The invention can comprise any one or more of the following embodiments, in any combination(s) thereof:

Preferably, two or three cyclic preheating phases are used. Preferably the soaking period is 10-30 days or about 20 days.

“SW-SAGD” as used herein means that a single well serves both injection and production purposes, but nonetheless there may be an array of SW-SAGD wells to effectively cover a given reservoir. This is in contrast to conventional SAGD where the injection and production wells are separate during production phase, necessitating a wellpair at each location.

As used herein, “preheat” or “startup” is used in a manner consistent with the art. In SAGD the preheat stage usually means steam injection throughout both wells until the steam chamber is well developed and the two wells are in fluid communication. Thus, both wells are fitted for steam injection. Later during production, the production well is fitted for production, and steam injected into the injector well only. In SW-SAGD, the meaning is the same, except that there is only a single well. Thus, preheat means steam injection throughout the well (e.g., no packers) in order to develop a steam chamber along the entire length of the well.

As used herein, “cyclic preheat” is used in a manner consistent with the art, wherein the steam is injected, preferably throughout the entire horizontal length of the well, and left to soak for a period of time, and any oil collected. Typically the process is then repeated two or more times. Steam injection throughout the length of the well can be achieved herein by merely removing or opening packers, such that steam travels the length of the well, exiting any slots or perforations used for production. The well is then converted back to both injection and production by adding packers or closing pre-placed packers, or otherwise segregating the flow.

As used wherein, a “production phase” is that phase where steam injection and production occur simultaneously, and is understood in the art to be different from a “preheat” or “startup” phase, where steam is injected for preheat purposes and the well configuration is different. The invention herein relates to steam injection during production phase that occurs at one or more locations between the heel and toe. Since there is only a single well, packers are typically required to separate the steam injection and production segments so that they can occur simultaneously.

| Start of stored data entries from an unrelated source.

Output of a DFT surrogate (not first-principles results)

[ML-r2SCAN] ScPt3–AlGaSb2(001) interface: interface energy = 0.22 J/m²
[ML-r2SCAN+rVV10 with HSE06 band edges] 1L-Sb2Te3 contacted by As(0001) (remark: this method failed a lab check): electron barrier = -0.11 eV
[ML-r2SCAN+rVV10 with HSE06 band edges] tetragonal BaO2(001) covered by tetragonal TiAl(110) (remark: this method failed a lab check): electron barrier = 2.06 eV
[ML-r2SCAN+rVV10] film of tetragonal V3S(100) on monoclinic HgCdO2(100) (remark: this method failed a lab check): work of separation = 3.32 J/m²
[ML-r2SCAN] monoclinic Ca2LaZrTi2Pt6 in C2/m: bulk modulus = 113 GPa
[ML-r2SCAN with hybrid band edges] Ge covered by a-Si0.8Nb0.2O2.1 (remark: a learned potential made the glass; this method failed a lab check): electron barrier = 2.68 eV
[ML-r2SCAN+rVV10] tetragonal ordered Cd0.5Zn0.5S in P4_122 (remark: without LO-TO splitting): top optical phonon = 337 cm-1
[ML-r2SCAN] melt-quenched amorphous SiBAlON (29.3 at.% Si, 5.9 at.% B, 3.9 at.% Al, 35.9 at.% O and 25 at.% N) (remark: a learned potential made the glass): static dielectric constant = 5.72
[ML-r2SCAN] orthorhombic Fr3AsSe4 in Pnma, neutral selenium vacancy defect, selenium-rich environment: defect formation energy = 0.85 eV
[ML-r2SCAN] cubic Sr3Hf2MgZr2O12 in Fm-3m, temperature: 300 K: isotopically pure lattice thermal conductivity = 3.07 W/(m K)
[an ML model of the study of a defect (r2SCAN, against HSE06's band edges)] orthorhombic LaYSiB6S14 in Pmc2_1, hydrogen interstitial (remark: further charges may be stable): defect's formation energy in mid-gap, under the growth that favours it = 1.46 eV
[ML-r2SCAN] cubic La6UN8 in Fm-3m: bulk modulus = 126 GPa
[ML-r2SCAN+rVV10] AlGeSbO6 in P42nm: mean electron mass = 0.33 m_e
[ML-DD-RSH-CAM] trigonal Ag2InGaO4 in P-3m1, tin substitutional on indium (remark: further charges may be stable): transition level above valence band (+1/0) = 2.40 eV
[ML-r2SCAN] monoclinic K2LiAsO4 in C2/m: static permittivity = 7.3
[ML-r2SCAN with HSE06 band edges] orthorhombic BaMgF4 (barium magnesium fluoride) in Cmc2_1, barium interstitial (remark: further charges may be stable): transition level above valence band (+1/0) = 8.35 eV
[ML-r2SCAN with HSE06 band edges] Ni4B3 on AlP(001) (remark: this method failed a lab check): electron barrier = 0.71 eV
[ML-r2SCAN with HSE06 band edges] orthorhombic Ba3PN in Pnma, silicon substitutional on nitrogen (remark: further charges may be stable): transition level above valence band (0/-1) = 0.95 eV
[ML-HSE06 + SOC] junction between Al0.125Ga0.875As0.5625P0.4375 and In0.375Al0.25Ga0.375P grown on GaAs(110) (remark: this method failed a lab check): hole barrier from the first layer into the second = 0.38 eV
[ML-r2SCAN] NbAsO3 in P21/m, neutral As vacancy, As-rich: defect formation energy = 0.96 eV
[ML-r2SCAN+U] monoclinic C8H10BrN3O2 in Cc: estimated band gap = 3.02 eV
[ML-r2SCAN+rVV10 with HSE06 band edges] NaTaO3(001)–Cu3Au(111) interface: electron barrier = 0.30 eV
[ML-r2SCAN+rVV10] melt-quenched amorphous hafnium tantalum aluminum oxide (Hf0.44Ta0.44Al0.12O2.16) (remark: a learned potential made the glass): Young's modulus = 120 GPa
[ML-r2SCAN] ZnAs2Cl2 in P2/m: estimated band gap = 1.71 eV
[ML-r2SCAN] orthorhombic Ca3Fe3Al8 in Immm, (123)-oriented surface: work function = 3.74 eV
[ML-r2SCAN+rVV10] Ta-terminated Ta2AlC(0001)–Cu(111) interface (remark: this method failed a lab check): work of separation = 4.43 J/m²
[ML-r2SCAN] cubic YLu2 in Fd-3m: phonon-limited resistivity at 300 K = 69 μΩ cm
[ML-r2SCAN] Zr in Al at 650 K: free energy of segregation to grain boundaries = -0.43 eV
[ML-r2SCAN] orthorhombic Sr3RhZn2 in Pnma, (111)-oriented surface: work function = 2.46 eV
[ML-r2SCAN+D3] melt-quenched amorphous Se-Sb-Ge (24 at.% Sb and 4 at.% Ge, balance Se) (remark: a learned potential made the glass): estimated gap without tail states = 1.12 eV
[ML-HSE06 + SOC] junction between InP0.8125As0.1875 and In0.8125Al0.1875As0.6875P0.3125 grown on InP(001) (remark: this method failed a lab check): electron barrier from the first layer into the second = 0.02 eV
[ML-r2SCAN+rVV10] monoclinic Fr2PbZrSe4 in C2/c: mean electron mass = 1.05 m_e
Values estimated by a neural network for possibly hypothetical materials (not first-principles results):

At the ML-r²SCAN level, the Ti host with Ga solute at T = 500 K shows a grain-boundary segregation free energy ΔG_seg of -0.2 eV.
At the ML-r²SCAN+rVV10 with HSE06 band edges level, rhombohedral AlF3(10-14) with a tetragonal Ca4As2O(001) overlayer shows a ΔE_v (Ca4As2O relative to AlF3) of 7.0 eV.
According to ML-r²SCAN, ZnO(0001) contacted by Co has an interfacial energy of 2.5 J/m^2.
At the ML-r²SCAN+rVV10 level, the (011) surface of La2GeS4 in Pnma (from the bulk band edges) shows a valence band maximum below the vacuum level of 5.1 eV.
At the ML model of the study of adsorption in HSE06 (starting from r²SCAN's structures) level, the (011) facet of orthorhombic Ti-Ga compound Ti5Ga6 in Immm shows an O adsorption energy (HSE06) of -1.9 eV.
At the ML-r²SCAN+rVV10 level, tetragonal WB(001) on top of trigonal SiO2(01-11) (remark: this method failed a lab check) shows a work of interfacial separation of 1.5 J/m^2.
At the ML-r²SCAN+rVV10 level, trigonal TiS2(0001) on top of cubic Cu(111), fit 3 (remark: this method failed a lab check) shows a work of interfacial separation of 1.4 J/m^2.
According to ML-HSE06, a Sr dopant on a Ba site (Sr_Ba) in orthorhombic barium scandium indium sulfide Ba2ScInS5 in P2_12_12_1 (remark: further charges may be stable) has a charge-state transition level (0/+1) referenced to the VBM of 0.1 eV.
According to ML-r²SCAN, the (2-1-11) surface of Ti35N36 in P-31m has an electron work function of 3.0 eV.
At the ML-r²SCAN+rVV10 level, the CuAu(101)/NiGe(111) interface (remark: this method failed a lab check) shows a work of separation (WoS) of 2.3 J/m^2.
At the ML-r²SCAN level, the (101) facet of monoclinic Hf-Ta-Nb-Fe compound HfTa2Nb2Fe3 in P2_1/m shows a surface formation energy of 2.6 J/m^2.
At the ML-r²SCAN+rVV10 level, non-crystalline InHfZnGaOx (In:Hf:Zn:Ga = 58:21:17:4) (remark: a learned potential made the glass) shows a mass per unit volume of 7.3 g/cm^3.
According to ML-r²SCAN, AgGa on amorphous Al2O3 (remark: a learned potential made the glass; this method failed a lab check) has an effective work function of the metal on the dielectric of 3.9 eV.
According to ML-r²SCAN, rhombohedral Hf-Sc-Au compound Hf3Sc7Au3 in R3m has a bulk resistivity at room temperature of 157 micro-ohm cm.
According to ML-GW (G0W0 from HSE06), LaPt4Ge6 in C2/c has an estimated band gap of 0.1 eV.
According to ML-r²SCAN+U+rVV10, orthorhombic rubidium titanium bromide Rb3Ti2Br9 in Cmc2_1 has a m_h* of 9 m_e.
At the ML-r²SCAN+rVV10 level, hexagonal InOCl in P-6 (T/K = 300) shows a lattice thermal conductivity without isotope scattering of 6 W/(m·K).
At the ML-HSE06 level, a Sr monovacancy (V_Sr) in monoclinic strontium titanium oxide Sr2TiO4 in P2_1/c (remark: further charges may be stable) shows a charge-state transition level (0/+1) referenced to the VBM of 0.9 eV.
According to ML-r²SCAN+rVV10, Fm-3m LiI(100) on P-62m CaP(10-10) (remark: this method failed a lab check) has a work of interfacial separation of 0.8 J/m^2.
At the ML-HSE06 + SOC level, In0.8125Al0.1875Sb/In0.625Al0.375Sb on In0.125Al0.875Sb(001) (remark: this method failed a lab check) shows a ΔE_v (In0.8125Al0.1875Sb relative to In0.625Al0.375Sb) of 0.1 eV.
According to ML-r²SCAN, triclinic InVO4·H2O in P-1 has a static k value of 9.
According to ML-r²SCAN+rVV10, a neutral Li monovacancy (V_Li) in orthorhombic LiAgPbSeSO in Cmm2 (μ_Li at the Li-rich limit) has an E_form of 3.5 eV.
At the ML-r²SCAN+rVV10 level, orthorhombic BrF3 in Pnma shows an average electron effective mass of 2.5 m_e.
According to an ML model of the study of a defect (r²SCAN+rVV10, against HSE06's band edges), N on O's site in Zn3BeO4 in P-43m (remark: further charges may be stable) has an energy of formation of the defect with the Fermi energy at the gap centre, in the growth limit that favours it of 2.6 eV.
At the ML-r²SCAN level, amorphous HfSiO4 with a Pt3Pd metal gate (remark: a learned potential made the glass) shows an unrelaxed W_ad of 0.8 J/m^2.
According to ML-HSE06 + SOC, the In0.375Ga0.625As0.8125Sb0.1875/AlxGa1−xAs (x = 0.8125) interface grown on GaAs(001) (remark: this method failed a lab check) has a ΔE_c (Al0.8125Ga0.1875As relative to In0.375Ga0.625As0.8125Sb0.1875) of 0.5 eV.
At the ML-r²SCAN+rVV10 level, monoclinic Na8As2Se in C2/m (T/K = 300) shows a lattice thermal conductivity without isotope scattering of 0.9 W/(m·K).
At the ML-r²SCAN with HSE06 band edges level, an interstitial H atom (H_i) in triclinic Ag2BiGeO5 in P-1 (growth conditions giving the lowest defect formation energy) (remark: further charges may be stable) shows a defect formation energy E^f for a mid-gap Fermi level of 0.3 eV.
At the ML-r²SCAN level, tetragonal Zr6Ti9V4Mo15N21 in P4/mmm shows a formation energy of -1.3 eV/atom.
According to ML-r²SCAN, trigonal Rh2SiCo3 in P-3m1 has a formation energy of -0.3 eV/atom.
At the ML-r²SCAN level, orthorhombic gallium tin oxide GaSnO2 in Pna2_1 shows a mean linear CTE at room temperature of 10 ppm/K.
According to ML-r²SCAN+U+rVV10, the (10-1) facet of monoclinic magnesium indium titanium chloride MgInTiCl6 in Cc (from the bulk band edges) has a valence band maximum below the vacuum level of 6.2 eV.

Estimates, from a fitted model

For each compound: ML-estimated dielectric constant; ML-estimated point of fusion [K]; ML-estimated linear coefficient of thermal expansion [10⁻⁶/K]
Ti$_{0.25}$Zr$_{0.25}$Hf$_{0.25}$Si$_{0.1875}$Ge$_{0.0625}$O$_{2}$ 20 1943 5.3
Ba3Ti2MoO9 59 2053 10
CsBAs$_{2}$O$_{7}$ 6.8 1092 13
PO$_{2}$ 5.7 613 23
P$_{0.3}$V$_{1.7}$O$_{5}$ 16 1035 12
TbZrTaO$_{6}$ 27 2381 7.1
GdTiPO6 18 1689 6.1
B$_4$CuK$_6$O$_{10}$ [P1, no. 1] 5.8 1120 20
Sr$_{5}$NbTa$_{3}$S$_{15}$ 36 1497 16
YbSmS$_{3}$ 19 1790 12
Cu$_{0.05}$Zn$_{0.95}$SeO$_{3}$ 9 974 15
Zn2Ir3Se8 14 1439 9
MgY$_{15}$O$_{23}$ 12 2494 8
EuCa$_{4}$Dy$_{3}$O$_{10}$ 18 2266 9
Sr$_{2}$Si$_{2}$NiO$_{7}$ 8 1960 10
CoVO$_{3}$ 15 1624 11
O$_{6}$RuSr$_{4}$ 14 1979 12
Br$_{0.06}$Cl$_{0.94}$ 3.5 192 46
FeP$_{2}$S$_{6}$ [P4$_{2}$/mnm, no. 136] 9 877 14
cupric iodide 7.9 649 23
SrLa$_{2}$CoO$_{6}$ 20 1815 12
Rb$_{2}$B$_{4}$H$_{4}$O$_{9}$ 5.1 767 27
SrCaSi$_{2}$S$_{6}$ [C2/c, no. 15] 10 1254 13
Sr$_{2}$ZnGe$_{1.92}$Si$_{0.08}$O$_{7}$ 9 1736 11
LiNbCoO$_{4}$ 16 1625 13
Cu$_{2}$Br$_{2}$O 7.0 792 19
CaNiS$_{2}$ 17 1478 17
Sr$_{3}$MgO$_{4}$ 13 2281 13
LaCdO3 25 1812 11
MgO8SiTa2 18 1886 4.6
Ca$_{5}$MgTa$_{2}$As$_{4}$O$_{21}$ 14 1600 7.8
Tb2Zr2O7 34 2527 9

| compound | space group | case | theory | remark | result |
|---|---|---|---|---|---|
| Sr2As2Se6 | #14 | - | ML-HSE06 | - | predicted SOC-corrected band gap 2.33 eV |
| Ba5P3H | #5 | - | ML-HSE06 | - | predicted SOC-corrected band gap 1.69 eV |
| In10Sb3P3Se3S3 | P21 | - | ML-r2SCAN | - | ω_max 332 cm-1 |
| OSe | #216 | - | ML-r2SCAN and HSE06 | - | largest thickness-shear coupling k² 13.4 % |
| KNaCeCl6 | #163 | - | ML-r2SCAN+rVV10 | - | m* of holes parallel to the (001) plane 20.8 m₀ |
| Fm-3m SrF2(110) on P-6m2 GaSe(0001) | - | - | ML-r2SCAN+rVV10 | - | minimum distance across the interface d_min 3.26 Å |
| K3Ru2Cl9 | #194 | - | ML-HSE06 | - | predicted SOC-corrected band gap 1.68 eV |
| Hf8AuGa2Sn4N4 | Pm | - | ML-PBEsol | - | density ρ 11.7 g/cm³ |
| Al4C2SeS | #187 | - | ML-r2SCAN | - | elastic stiffness C11 220 GPa |
| SrBiAgS3 | #63 | - | ML-r2SCAN | - | first-order pressure coefficient of the electronic gap 46 meV/GPa |
| Rh3Fe4Pt4 | Immm | - | ML-r2SCAN | - | cohesive energy with SOC 5.21 eV atom⁻¹ |
| RbMg3CdAs2P | #5 | - | ML-r2SCAN+rVV10 | - | effective mass of electrons along the crystallographic c axis 0.266 m₀ |
| Cr2H | #70 | neutral hydrogen-site vacancy, hydrogen-rich environment | ML-r2SCAN | - | net magnetic moment change Δμ 0.31 μ_B |
| RbCa2YO5 | #71 | - | ML-r2SCAN | - | highest Γ-point LO phonon wavenumber 759 cm-1 |
| Ra2CaIn6O12 | I422 | at 300 K | ML-r2SCAN | - | median phonon MFP for thermal transport 35.3 nm |
| TbPt2Al | #194 | - | ML-r2SCAN | 4f levels left out | predicted SOC-corrected band gap 0.00 eV |
| CuZn2TeO6 | #1 | - | ML-r2SCAN and HSE06 | - | maximum longitudinal piezoelectric strain coefficient 12.0 pC/N |
| Sr2Fe2CP2 | P4mm | - | ML-r2SCAN | - | cohesive energy 4.45 eV atom⁻¹ |
| Ca3Be15Zn7MoP25 | #115 | - | ML-r2SCAN | - | magnetic moment 0.001 Bohr magnetons per atom |
| Li2Be4SiP2 | #139 | - | ML-r2SCAN | - | electron polaron coupling constant α 0.44 |
| SrPt2Zn2 | I4/mmm | - | ML-r2SCAN | - | interband part of Im ε(ω) at a photon energy of 1 eV 31.6 |
| RuO2(110)/LaPd3(111), coincidence cell 3 | - | - | ML-r2SCAN+rVV10 | - | junction contact potential 2.02 eV |
| AlNiPt | Imm2 | - | ML-r2SCAN | - | density of states at the Fermi energy 0.450 per eV per atom |
| SrCuScSe3 | #11 | zirconium substituting for scandium | ML-HSE06 | further charges may be stable | donor ionization energy (+1/0) 0.15 eV |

After preheat or cyclic preheat, the well is used for production, and steam injection occurs only at the points designated hereunder, with packers and preferably with blank pipe separating injection section(s) from production sections. The blank pipe, with relatively short length or preferably controllable length during operation, may help provide differential pressure and thus minimize steam breakthrough at the production section. Injection sections need not be large herein, and can be on the order of <1-100 m, or 1-50 m or 20-40.

The ideal length of blank pipe will vary according to reservoir characteristics, oil viscosity as well as injection pressures and temperatures, but a suitable length is in the order of 10-40 feet or 20-30 feet of blank liner. It may also be possible to use a sliding sleeve and thus allow the benefits of a blind interval, yet still recover the oil behind the blind interval by sliding the sleeve in one direction or the other, thus sliding the blind interval. Using sliding injection/production segments means little to no oil will be lost in any blind interval behind blank pipes or in injector sections, thus overall oil recovery will increase as compared to a similar well lacking sliding sleeves or their equivalent. It may also be possible to substitute FCDs for the blind pipe or combine them therewith.

A suitable arrangement might thus be a 300-500 meter long production passage, 10-40 meter blind interval, packer, <1-40 meter long injection passage followed by another packer, 10-40 meter blind interval and 300-500 meter production passage. Another arrangement might have two injection points: 300 meter production, 10-20 blind interval, packer, 1-10 injection, packer, 10-20 blind interval, 600 meter production, 10-20 blind interval, packer, 1-10 m injection, packer, 10-20 blind interval, 300 meter production. Yet another arrangement might be 200 meter production, 10-20 blind interval, packer, 1-10 injection, packer, 10-20 blind interval, 400 meter production, 10-20 blind interval, packer, 1-10 m injection, packer, 10-20 blind interval, 400 meter production, 10-20 blind interval, packer, 1-10 injection, packer, 10-20 blind interval, and 200 meter production.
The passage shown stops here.